Report on Women in the Retail Banking Industry

By Kimberly Killen

Working women in the US generate $4.3 trillion of earned income. The eight million women-owned businesses generate $3 trillion. There’s $11 trillion investable assets. Many of those dollars pass in and out of banks.

Sure, the big retail banks issue credit cards, but do they serve the interests of women? Would customers be happy to know what happens beyond the teller’s counter?

The institutions included in this analysis were chosen based on their rankings on the 2013 Fortune 500. In researching the data for Buy Up Index, we evaluated the top financial institutions on how they serve women as employees, as emerging leaders, and as consumers, and then identified where they have room to improve.

THE BIG PICTURE

Overall, the retail banking industry does well by women compared to other sectors we’ve researched. Four banks on our list merit an A grade.

LEADERSHIP

In recent years, the banking industry has certainly opened its doors. Bank of America, for instance, boasts a workforce that is more than 60 percent women, and it’s rare to find a boardroom composed entirely of men.

So how are female employees at retail banks currently faring? Some are doing well, and others are not. All the banks we researched had women on their board. Three banks made the 30 percent club: Bank of America, PNC, and Wells Fargo.

While many women make it into the management ranks, the numbers of those who climb higher is much smaller. There isn’t one female CEO of a major bank on this list, only smaller banks like Key Corp. Only 28 percent of these banks had women among the five highest paid executives (as reported by the SEC). JP Morgan Chase outdid the others, with 40 percent of its top execs being female. Wells Fargo, JP Morgan Chase, and PNC have over 50 percent managers.

Some financial institutions are even investing in supporting and retaining a new generation of women through leadership initiatives. JP Morgan Chase launched Winning Women to recruit students and its Women on the Move program has connected 6,000 employees to senior women at the bank. B of A’s network LEAD has 30,000 members, and Citigroup developed Women Leading Citi and Women’s Leadership Development; the former has sent 500 to a program at UCLA. These programs demonstrate a commitment to mentoring women and helping them attain the highest positions within these respective institutions at a rate on par with their male counterparts. BNY Mellon has involved 5,500 women in over 50 chapters in its Women’s Initiative Network. Citi and BNY Mellon actually track the percentage of women in these programs who climb the ladder.

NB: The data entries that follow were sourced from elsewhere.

[r²SCAN+rVV10] SrEr2Te4 [R-3m, No. 166]: volume = 34.5 Å3/atom
[r2SCAN] Be4TeO7 [P6_3mc, No. 186]: theoretical density = 4.20 g/cm3, E_hull (compound itself excluded from the hull) = -65 meV/atom, cohesive energy = 5.47 eV per atom [experiment: Be4TeO7 (cubic, F-43m): density = 4.2 g/cm³ (powder, measured density)]
[r2SCAN] Hf2MnIr (101) surface [P4/mmm, No. 123], ISPIN = 1: workfunction = 3.30 eV
[an estimate of Ce³⁺'s light (r²SCAN+U ΔSCF and a learned potential's force constants)] Cs8K4La4H3F21 [P-1]: estimated Stokes shift for trivalent cerium = 0.26 eV, predicted full width at half maximum of each of the two Ce³⁺ emission sub-bands at 300 K = 314 meV
[r2SCAN] Ba2CeCu4O8 [Cmmm]: largest atom-resolved magnetic moment = 0.38 μB, net magnetization = 0.00 T, absolute spin polarisation at the Fermi level = 0.00 %, energy gain of the FM state over the most stable alternative spin configuration = -15 meV per magnetic atom
[r2SCAN] KAcSiO4 [Pnma], (001) surface: surface energy σ = 0.97 J/m^2
[r²SCAN+rVV10] Cs2SiSe3 [C2/m, No. 12]: E_f = -1.19 eV per atom
[r2SCAN] Hf5Pb2B8 [P-6m2, No. 187]: bulk modulus = 110 GPa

Looking at these numbers begs the question: why are the strides made by women into middle management positions not matched in executive offices? Could it be that inadequate paid maternity and paternity leave policies are continuing to force women to choose between home and the office? Does going on maternity leave result in missed opportunities for advancement? Does the glass ceiling only exist on the executive floors? Are efforts to empower female employees no more than another form of pink-washing?

FAMILY POLICIES

How women employees experience life at the bank varies greatly when it comes to family issues. Four of these banks offer maternity leave over 12 weeks – far from the tech sector’s record-breaking 22 weeks or unlimited.

Only four of the banks change the face-time model. At PNC, 50 percent of employees telework, compress week, or job-share. Bank of America goes further by registering My Work®, its formal plan allowing people to work from a variety of corporate locations or wherever they are most productive. Instead of making employees ask, B of A formalized the concept of Select Time to reduce an employee's schedule and responsibilities for a specific period.

Some go out of their way for parents: PNC offers onsite childcare at two of its offices. Wells Fargo offers backup childcare.

JP Morgan Chase created an innovative re-entry program to help women those who left the work force ramp back into banking.

WOMEN CUSTOMERS

Beyond employees, we wanted to ask how the banks are serving their women customers. A few are reaching out for the wallets of women by trying to increase women’s financial well-being. PNC trains bankers in the needs of women business owners – a smart move considering there are eight million of them. Wells Fargo has made a goal of lending $55 billion to women-owned businesses; the tally is $43 billion so far.

When it comes to communicating to their customers, banks are also doing a pretty good job showing today's new reality. Many scored a PASS for their marketing efforts--meaning that they subverted gender stereotypes. That seems logical, as banks are persuading people to trust them with their money, it's best to show these earners as capable human beings. Indeed, many bank advertisements feature women business owners, after all nearly 10 million women do own their own companies. Bank of America stands out for ads that show a girl hockey players or middle-aged African-American women in rock bands.

What do banks do with their money? All these banks pull profits in by the billions, and most make charitable and philanthropic contributions. Giving USA recommends that companies direct 1 percent of pre-tax profits to philanthropy, and while most of the banks donate, there isn’t a lot of money going toward specifically women’s causes. The exception: Bank of America stands out for the $10 million it has directed to Elizabeth Street Capital, along with the Tory Burch Foundation and its impressive document to help evaluate philanthropy for women and girls. B of A put another $10 million toward the work of the Calvert Foundation.